Social Network Graph Processing (2014)

Archival Note

The original contest site is no longer accessible. There is an Archive.org mirror available, from which the text on the rest of this page was copied.

There was no provided starting code for this contest. The provided data sets and example queries can be found in transactionalblog/sigmod-contest-2014GitHub. Links in the copied text below have been changed to point to the GitHub repo.

This contest was organized by the G* Research Group of University at Albany. The winner of this contest was Moritz Kaufmann, Manuel Then, Tobias Mühlbauer, and Andrey Gubichev from the Technical University of Munich. The organizers authored a report analyzing the contest and submissions. One of the submissions is available as ppwwyyxx/sigmod14contestGitHub. A later paper used this programming contest as the context within which to evaluate a GraphBLAS-based solution.


Task overview

The goal is to execute a set of queries as quickly as possible. There are four types of queries. For convenience, we have broken the sample query workload (below) into individual text files, one for each of the four query types.

There is a one-to-one mapping between queries and answers in the provided samples. The answers file contains comments after the % character. These are for your own debugging purposes. Submissions must not contain such comments.

Query Type 1 (Shortest Distance Over Frequent Communication Paths)

Given two integer person ids $p1$ and $p2$, and another integer $x$, find the minimum number of hops between $p1$ and $p2$ in the graph induced by persons who

  1. have made more than $x$ comments in reply to each others' comments (see comment_hasCreator_person and comment_replyOf_comment), and

  2. know each other (see person_knows_person, which presents undirected friendships between persons; a friendship relationship between persons $x$ and $y$ is represented by pairs $x|y$ and $y|x$).

API

query1(p1, p2, x)

Output

One integer (hop count) per line.

Samples

1k-sample-queries1.txt and 1k-sample-answers1.txt

Query Type 2 (Interests with Large Communities)

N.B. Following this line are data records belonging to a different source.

First-principles data

Task: estimate the PET-OMat-S (machine-learned potential) result for monoclinic ReMo<sub>4</sub> (space group C2/m) (+0.5% (001) biaxial strain).
Answer: V/N 16 Å³/atom

Q: What does vdW-DF-cx give for Mg3Zn2S5 (space group I4/mmm) (at 20 GPa)?
A: The V/N is 15 Å³/atom.

Task: estimate the RPBE result for trigonal Al<sub>2</sub>GaAs<sub>3</sub> (space group P3m1).
Answer: V/N 24 Å³/atom

Task: estimate the DFT-PBEsol result for omega-phase Ti.
Answer: V/N 16 Å³/atom
Experimentally, Ti (P63/mmc) has a volume of 17.64 Å³/atom (diffraction).

Q: What does rev-vdW-DF2 give for trigonal PbSiCSn (space group P3m1) (2 GPa)?
A: The V/N is 20 Å³/atom.

Q: What does DFT (LDA) give for Si2GeSn (space group P-4m2) (+0.5% biaxial strain in the (110) plane)?
A: The V/N is 24 Å³/atom.

Q: What does MACE-MPA-0 (machine-learned potential) give for orthorhombic NiFeB (space group Fmmm) (under uniaxial strain of -1.5% in the [001] direction)?
A: The V/N is 9 Å³/atom.

Q: What does Tersoff (force field) give for 8H-SiC (space group P6<sub>3</sub>mc) (under uniaxial strain of -0.75% in the [11-20] direction)?
A: The V/N is 10 Å³/atom.
In experiments on unstrained SiC (8-layer polytype, P63mc), the volume is 10.34 Å³/atom (diffraction).

Q: What does DFT-PBE give for CrSi2 (space group P6422) (at 1.5 GPa)?
A: The V/N is 12 Å³/atom.
Experiment gives CrSi2 (P6422) at ambient pressure a volume of 12.02 Å³/atom (diffraction).

Q: What does MACE-MPA-0 (machine-learned potential) give for cubic MoCo (space group Pm-3m) (remark: not the ground state)?
A: The V/N is 13 Å³/atom.

Q: What does DFT-r2SCAN give for monoclinic CuCoTi<sub>2</sub> (space group P2<sub>1</sub>/m)?
A: The V/N is 14 Å³/atom.

Task: estimate the DFT-PBE result for orthorhombic Ta<sub>2</sub>O<sub>5</sub> (space group Pmm2) (-1% (001) biaxial strain).
Answer: V/N 13 Å³/atom
Experimentally, unstrained Ta2O5 (Pmmm) has a volume of 12.73 Å³/atom (diffraction).

Q: What does DFT-PBE give for B2 ZnNi?
A: The V/N is 12 Å³/atom.
Experiment gives it a volume of 12.30 Å³/atom (diffraction).

Q: What does DFT-PBE give for AgInB2C2 (space group P-3m1) (at 3 GPa)?
A: The V/N is 11 Å³/atom.

Q: What does PET-MAD-S 1.6 (machine-learned potential) give for tetragonal Sn<sub>2</sub>HfBa<sub>3</sub>O<sub>9</sub> (space group P4/mmm) (under uniaxial strain of -1% in the [110] direction)?
A: The V/N is 14 Å³/atom.

Q: What does vdW-DF-cx give for 2H-ZnSe (+2% (0001) biaxial strain)?
A: The V/N is 24 Å³/atom.
Experimentally, unstrained ZnSe (P63mc) has a volume of 22.39 Å³/atom (diffraction).

Task: estimate the SevenNet-0 (machine-learned potential) result for NaLaTi2O6 (space group Fm-3m).
Answer: V/N 12 Å³/atom

Q: What does PBE+rVV10L give for rhombohedral NiAgAsCl (space group R3m) (10 GPa)?
A: The V/N is 16 Å³/atom.

Task: estimate the DFT-PBEsol result for GdLaRu4Si4 (space group Cmmm).
Answer: V/N 17 Å³/atom

Task: estimate the DFT-PBEsol result for cubic Ti<sub>2</sub>EuSrO<sub>6</sub> (space group Fm-3m) (12 GPa).
Answer: V/N 11 Å³/atom

Task: estimate the DFT-PBE result for cubic AlV<sub>4</sub>Te<sub>8</sub> (space group F-43m).
Answer: V/N 26 Å³/atom

Task: estimate the SevenNet-0 (machine-learned potential) result for TaNbC2 (space group P-3m1).
Answer: V/N 12 Å³/atom

Q: What does rigid-ion Morse (force field) give for orthorhombic ordered Ge<sub>0.5</sub>Si<sub>0.5</sub>O<sub>2</sub> (space group Cmmm) (+3% (001) biaxial strain)?
A: The V/N is 9 Å³/atom.

Q: What does DFT-PBE give for tetragonal ZnCu<sub>2</sub>Ni (space group P4/mmm) (under uniaxial strain of +0.8% in the [110] direction)?
A: The V/N is 12 Å³/atom.
Experimentally, unstrained ZnCu2Ni (P4/mmm) has a volume of 12.01 Å³/atom (diffraction).

Q: What does DFT-PBE give for WRu (space group P4/mmm)?
A: The V/N is 15 Å³/atom.

Q: What does PET-MAD-S 1.6 (machine-learned potential) give for PtPdNi2Si4 (space group Pm) (+1.5% uniaxial strain along [010])?
A: The V/N is 14 Å³/atom.

Q: What does MACE-MPA-0 (machine-learned potential) give for WC-type NbN (space group P-6m2) (+1.5% biaxial strain in the (0001) plane)?
A: The V/N is 11 Å³/atom.
Experimentally, unstrained NbN (P-6m2) has a volume of 10.44 Å³/atom (diffraction).

Task: estimate the DFT-PBE result for orthorhombic LiMgP (space group Pnma).
Answer: V/N 16 Å³/atom

Q: What does DFT-PBEsol give for trigonal Ni<sub>5</sub>CoO<sub>6</sub> (space group P-3m1) (+2.4% (0001) biaxial strain)?
A: The V/N is 9 Å³/atom.

Task: estimate the PET-OMAD-S (machine-learned potential) result for tetragonal TaLuO<sub>4</sub> (space group P-4m2) (6 GPa).
Answer: V/N 11 Å³/atom
In the lab, TaLuO4 (P2/c) at ambient pressure shows a volume of 11.92 Å³/atom (diffraction).

Task: estimate the MACE-MPA-0 (machine-learned potential) result for orthorhombic SnCu<sub>2</sub>BaSe<sub>4</sub> (space group Ama2) (-1% (001) biaxial strain).
Answer: V/N 27 Å³/atom
Measurements on unstrained SnCu2BaSe4 (Ama2) find a volume of 26.37 Å³/atom (298 K, diffraction).

Task: estimate the PET-MAD-S 1.6 (machine-learned potential) result for B2 CsCl.
Answer: V/N 35 Å³/atom
In experiments on it, the volume is 35.04 Å³/atom (diffraction).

When Ti2WPdSi4 in Pm, #6 is calculated with DFT-PBEsol, the formation energy per atom is -0.45 eV per atom.
We ran DFT (LDA) on CaSnO2 in Pmma, #51 and found that its effective mass of electrons is 0.22 m₀.
When rock-salt CaS in Fm-3m, #225 (at a pressure of 3 GPa) is calculated with PBE+D3(BJ), the volume is 21.4 Å3/atom. In experiments on CaS (Fm-3m) at ambient pressure, the volume is 23.03 Å³/atom (diffraction).
When InTeI in P21/c is calculated with PBE+D3(BJ), the formation energy per atom is -0.53 eV per atom.
We ran PBE0 on Al8Te2Se3S3 in P3m1, #156 and found that its theoretical VBM–CBM gap is 1.74 eV.
We ran DFT-r2SCAN on NbWSe4 in P-6m2, #187 (+3.6% biaxial strain parallel to (0001)) and found that its average DOS within approximately ±0.2 eV of the Fermi level is 0.478 states/eV per atom.
When SnGe3Se4 in Pm is calculated with DFT-PBEsol, the volume is 23.1 Å3/atom.
We ran DFT-PBE on a 2D sheet of BiSb3Se2Te4 (in-plane uniaxial ε = +1.6%, ⊥ shortest lattice translation) and found that its conduction band minimum below the vacuum level is 4.41 eV.
When TiMoCoAl in Pmmm, #47 (-1.5% biaxial strain parallel to (010)) is calculated with EAM (force field) (remark: doubtful: it relaxed to a cell whose proportions differ from the given one's by over 8%; without LO-TO splitting), the highest-frequency Γ mode without LO–TO splitting is 326 cm-1.
When La3TiAl2O9 in Cmmm, #65 (-0.8% biaxial strain parallel to (001)) is calculated with SevenNet-0 (machine-learned potential), the volume is 11.4 Å3/atom.
We ran DFT-PBEsol on ordered Hf0.5Zr0.5O2 in Cmmm, #65 (+3% biaxial strain parallel to (001)) and found that its maximum distance from Hf to its first-shell neighbors is 2.134 Å and its strain perpendicular to the (001) plane is -1.724 %.
When CoNiAl2 in P4/mmm, #123 (+3% biaxial strain parallel to (001)) is calculated with DFT-PBEsol, the average DOS within approximately ±0.2 eV of the Fermi level is 0.479 states/eV per atom, the mean Fermi velocity ⟨v_F⟩ is 4.683 10⁵ m/s, the near-E_F spin polarization is 22.08 %, the largest local magnetic moment (spin contribution) is 0.484 μB and the ⟨σ_∥⟩ (tension positive) is 4.496 GPa.
When ordered In0.25Ga0.75Sb in P3m1, #156 is calculated with DFT-PBEsol (remark: without LO-TO splitting), the highest-frequency Γ mode without LO–TO splitting is 212 cm-1.
We ran DFT-PBEsol on MoFeAl6 in C2/m, #12 and found that its shortest bond length from Mo to its first coordination sphere is 2.716 Å and its maximum distance from Mo to its first-shell neighbors is 2.830 Å.
We ran DFT (LDA) on InGaAl2Sb4 in Cm, #8 (remark: without LO-TO splitting) and found that its highest-frequency Γ mode without LO–TO splitting is 319 cm-1.
We ran DFT-r2SCAN on In2GaAlSb4 in R3m, #160 (remark: doubtful: the gap is so narrow that the bands may be crossed or inverted) and found that its theoretical VBM–CBM gap is 0.08 eV.
We ran DFT-PBE on ordered NbAs0.25P0.75 in C2, #5 (sheared by +4.5% between the [001] and [010] axes) (remark: doubtful) and found that its average DOS within approximately ±0.2 eV of the Fermi level is 0.122 states/eV per atom.
We ran SevenNet-0 (machine-learned potential) on AlB4N5 in R3m, #160 and found that its G_H is 184.4 GPa, its isotropic Young's modulus in the Voigt–Reuss–Hill (VRH) scheme is 470.8 GPa, its elastic modulus C11 is 648.7 GPa, its elastic modulus C12 is 229.6 GPa, its elastic modulus C13 is 155.9 GPa and its elastic modulus C33 is 786.1 GPa.
When Ta2MoO8 in Cmmm, #65 is calculated with DFT-PBE, the cell length a is 3.828 Å, the b-axis length is 20.89 Å, the cell parameter along the c axis is 3.873 Å, the density ρ is 6.282 g/cm^3 and the ⟨d_NN⟩ is 1.934 Å.
When Rb2GeS3 in C2/m, #12 (-0.5% biaxial strain parallel to (100)) is calculated with DFT-PBE, the energy relative to the unstrained structure is 0.362 meV per atom and the ⟨σ_∥⟩ (tension positive) is -0.158 GPa.
We ran DFT-r2SCAN on InGa4As2Sb3 in R3m, #160 (remark: doubtful) and found that its average DOS within approximately ±0.2 eV of the Fermi level is 0.017 states/eV per atom.
When orthorhombic MnCoSi is calculated with DFT-PBE, the formation energy per atom is -0.44 eV per atom.
When Li4ZrTiSi2O10 in P4mm, #99 is calculated with RPBE, the effective mass of electrons is 2.04 m₀.
When GeSi2 in Cm, #8 (uniaxially strained by +1.5% along [001], zero transverse strain) is calculated with Tersoff (force field), the energy relative to the unstrained structure is 2.320 meV per atom and the σ (uniaxial, tension positive) is 2.348 GPa.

{"formula": "orthorhombic Fe1 La1 Si2", "sg": "No. 63", "case": "(100) surface plane, 8.2 Å film", "xc": "HSE06", "magnetic moment per atom [μ_B/atom]": 0.72}
{"formula": "Fe3CoPt4", "sg": "P4/mmm", "xc": "WC", "magnetic moment per atom [μ_B/atom]": 1.54}
{"formula": "tetragonal Ge2 Np1 Rh2", "sg": "No. 139", "case": "(100) surface plane, 6.1 Å film", "xc": "PBEsol", "magnetic moment per atom [μ_B/atom]": 0.85}
{"formula": "tetragonal Al4 Cu3 Mn1", "sg": "No. 123", "case": "(110) surface plane, 8.2 Å film", "xc": "r2SCAN", "magnetic moment per atom [μ_B/atom]": 0.41}
{"formula": "monoclinic C1 Fe2 Si2 Tb2", "sg": "No. 12", "xc": "r2SCAN", "magnetic moment per atom [μ_B/atom]": 1.76}
{"formula": "orthorhombic Hf1 Mn2 O8 W1", "sg": "No. 65", "case": "(010) surface plane, 7.0 Å film", "xc": "PBEsol", "remark": "not the ground state", "magnetic moment per atom [μ_B/atom]": 0.67}
{"formula": "tetragonal N5 Ti2 V2 Zr1", "sg": "No. 139", "case": "(110) surface plane, 6.4 Å film", "xc": "vdW-DF-cx", "magnetic moment per atom [μ_B/atom]": 0.14}
{"formula": "cubic Hf1 Ir1 Mn1 Rh1", "sg": "No. 216", "case": "(110) surface plane, 8.9 Å film", "xc": "HSE06", "magnetic moment per atom [μ_B/atom]": 1.15}
{"formula": "trigonal Bi1 Cl6 Co1 Tl1", "sg": "No. 149", "case": "(11-20) surface plane, 13.4 Å film", "xc": "PBEsol", "magnetic moment per atom [μ_B/atom]": 0.33}
{"formula": "trigonal O6 Rh2 Sr1", "sg": "No. 162", "case": "(11-20) surface plane, 5.2 Å film", "xc": "PBEsol", "magnetic moment per atom [μ_B/atom]": 0.00}
{"formula": "Ti3FeCo2", "sg": "P4/mmm", "xc": "PBEsol", "magnetic moment per atom [μ_B/atom]": 0.25}
{"formula": "Hf2VSnSe8", "sg": "P2/m", "case": "sheet, 1 layer", "xc": "GAM", "remark": "not the ground state", "magnetic moment per atom [μ_B/atom]": 0.11}
{"formula": "orthorhombic Co2 Ni1 Pd6", "sg": "No. 69", "case": "(100) surface plane, 5.7 Å film", "xc": "PBEsol", "magnetic moment per atom [μ_B/atom]": 0.77}
{"formula": "tetragonal Ni1 Rh3", "sg": "No. 139", "case": "(100) surface plane, 5.6 Å film", "xc": "optPBE-vdW", "remark": "doubtful", "magnetic moment per atom [μ_B/atom]": 0.08}
{"formula": "tetragonal Al1 Fe2 Si1", "sg": "No. 123", "case": "(110) surface plane, 11.8 Å film", "xc": "MGGAC", "magnetic moment per atom [μ_B/atom]": 0.37}
{"formula": "monoclinic Cr2 S4 Zr1", "sg": "No. 12", "case": "(001) surface plane, 16.2 Å film", "xc": "BEEF-vdW", "magnetic moment per atom [μ_B/atom]": 0.87}
{"formula": "rhombohedral Ba1 F6 V1", "sg": "No. 166", "xc": "HISS", "magnetic moment per atom [μ_B/atom]": 0.12}
{"formula": "orthorhombic Co3 Ga4 Ir1", "sg": "No. 47", "xc": "LDA", "magnetic moment per atom [μ_B/atom]": 0.01}
{"formula": "VGeO4", "sg": "I41md", "case": "(110) surface, 4.4 Å film", "xc": "mBEEF", "magnetic moment per atom [μ_B/atom]": 0.17}
{"formula": "γ-MnO₂", "sg": "No. 12", "case": "(001) surface plane, 15.0 Å film", "xc": "r2SCAN", "remark": "not the ground state", "magnetic moment per atom [μ_B/atom]": 1.00}
{"formula": "Ni8Sb", "sg": "I4/mmm", "case": "(001) surface, 3.6 Å film", "xc": "MVS", "magnetic moment per atom [μ_B/atom]": 0.54}
{"formula": "trigonal Ag1 Au2 C3 Ni9", "sg": "No. 164", "xc": "PBEsol", "magnetic moment per atom [μ_B/atom]": 0.11}
{"formula": "orthorhombic Co1 In1 Ni1 Sb1", "sg": "No. 51", "xc": "r2SCAN", "magnetic moment per atom [μ_B/atom]": 0.29}
{"formula": "tetragonal Ge2 Mn1 Pd1 Sr1", "sg": "No. 119", "case": "(100) surface plane, 8.5 Å film", "xc": "rev-vdW-DF2", "magnetic moment per atom [μ_B/atom]": 0.63}
{"formula": "rhombohedral Hf1 Te6 V1 Zr1", "sg": "No. 146", "xc": "r2SCAN+D3(BJ)-ATM", "magnetic moment per atom [μ_B/atom]": 0.19}
{"formula": "trigonal Ni5 Pd1", "sg": "No. 164", "case": "(10-10) surface plane, 11.0 Å film", "xc": "r2SCAN+rVV10", "magnetic moment per atom [μ_B/atom]": 0.70}
{"formula": "tetragonal Co1 Pt8", "sg": "No. 139", "case": "(110) surface plane, 11.7 Å film", "xc": "r2SCAN", "magnetic moment per atom [μ_B/atom]": 0.42}
{"formula": "orthorhombic Co5 Ta3 Ti3 W1", "sg": "No. 44", "xc": "PBEsol", "magnetic moment per atom [μ_B/atom]": 0.34}
{"formula": "orthorhombic Ge1 Mn1 Zr1", "sg": "No. 62", "case": "(010) surface plane, 5.6 Å film", "xc": "vdW-DF-C09", "magnetic moment per atom [μ_B/atom]": 0.74}
{"formula": "orthorhombic Ag5 Ni1 Pt2", "sg": "No. 65", "xc": "HSE06", "magnetic moment per atom [μ_B/atom]": 0.13}
{"formula": "tetragonal O2 Pr2 Te1", "sg": "No. 139", "xc": "HSEsol", "magnetic moment per atom [μ_B/atom]": 0.80}
{"formula": "triclinic Cl3 H1 Mn1", "sg": "No. 2", "xc": "HISS", "remark": "not the ground state", "magnetic moment per atom [μ_B/atom]": 1.00}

Given an integer $k$ and a birthday $d$, find the $k$ interest tags with the largest range, where the range of an interest tag is defined as the size of the largest connected component in the graph induced by persons who have that interest (see tag, person_hasInterest_tag), were born on $d$ or later, and know each other (see person_knows_person, which presents undirected friendships between persons; a friendship relationship between persons $x$ and $y$ is represented by pairs $x|y$ and $y|x$).

API

query2(k, d)

Output

Exactly $k$ strings (separated by a space) per line. These $k$ strings represent interest tag names, ordered by range from largest to smallest, with ties broken by lexicographical ordering.

Samples

1k-sample-queries2.txt and 1k-sample-answers2.txt

Query Type 3 (Socialization Suggestion)

Given an integer $k$, an integer maximum hop count $h$, and a string place name $p$, find the top-$k$ similar pairs of persons based on the number of common interest tags (see person_hasInterest_tag). For each of the $k$ pairs mentioned above, the two persons must be located in $p$ (see person_isLocatedIn_place, place, and place_isPartOf_place) or study or work at organizations in $p$ (see person_studyAt_organisation, person_workAt_organisation, organisation_isLocatedIn_place, place, and place_isPartOf_place). Furthermore, these two persons must be no more than $h$ hops away from each other in the graph induced by persons and person_knows_person.

API

query3(k, h, p)

Output

Exactly $k$ pairs of person ids per line. These pairs are separated by a space and person ids are separated by the pipe character ( $|$ ). For any person id $p$, $p | p$ must be excluded. For any pairs $p1 | p2$ and $p2 | p1$, the second pair in lexicographical order must be excluded. These $k$ pairs must be ordered by similarity from highest to lowest, with ties broken by lexicographical ordering.

Samples

1k-sample-queries3.txt and 1k-sample-answers3.txt

Query Type 4 (Most Central People)

Given an integer $k$ and a string tag name $t$, find the $k$ persons who have the highest closeness centrality values in the graph induced by persons who are members of forums that have tag name $t$ (see tag, forum_hasTag_tag, and forum_hasMember_person), and know each other (see person_knows_person, which presents undirected friendships between persons; a friendship relationship between persons $x$ and $y$ is represented by pairs $x|y$ and $y|x$). Here, the closeness centrality of a person $p$ is

$$\frac{(r(p)-1) * (r(p)-1)}{(n-1) * s(p)}$$

where $r(p)$ is the number of vertices reachable from $p$ (inclusive), $s(p)$ is the sum of geodesic distances to all other reachable persons from $p$, and $n$ is the number of vertices in the induced graph. When either multiplicand of the divisor is 0, the centrality is 0.

API

query4(k, t)

Output

Exactly $k$ person ids (separated by a space) per line. These person ids are ordered by centrality from highest to lowest, with ties broken by person id (in ascending order).

Samples

1k-sample-queries4.txt and 1k-sample-answers4.txt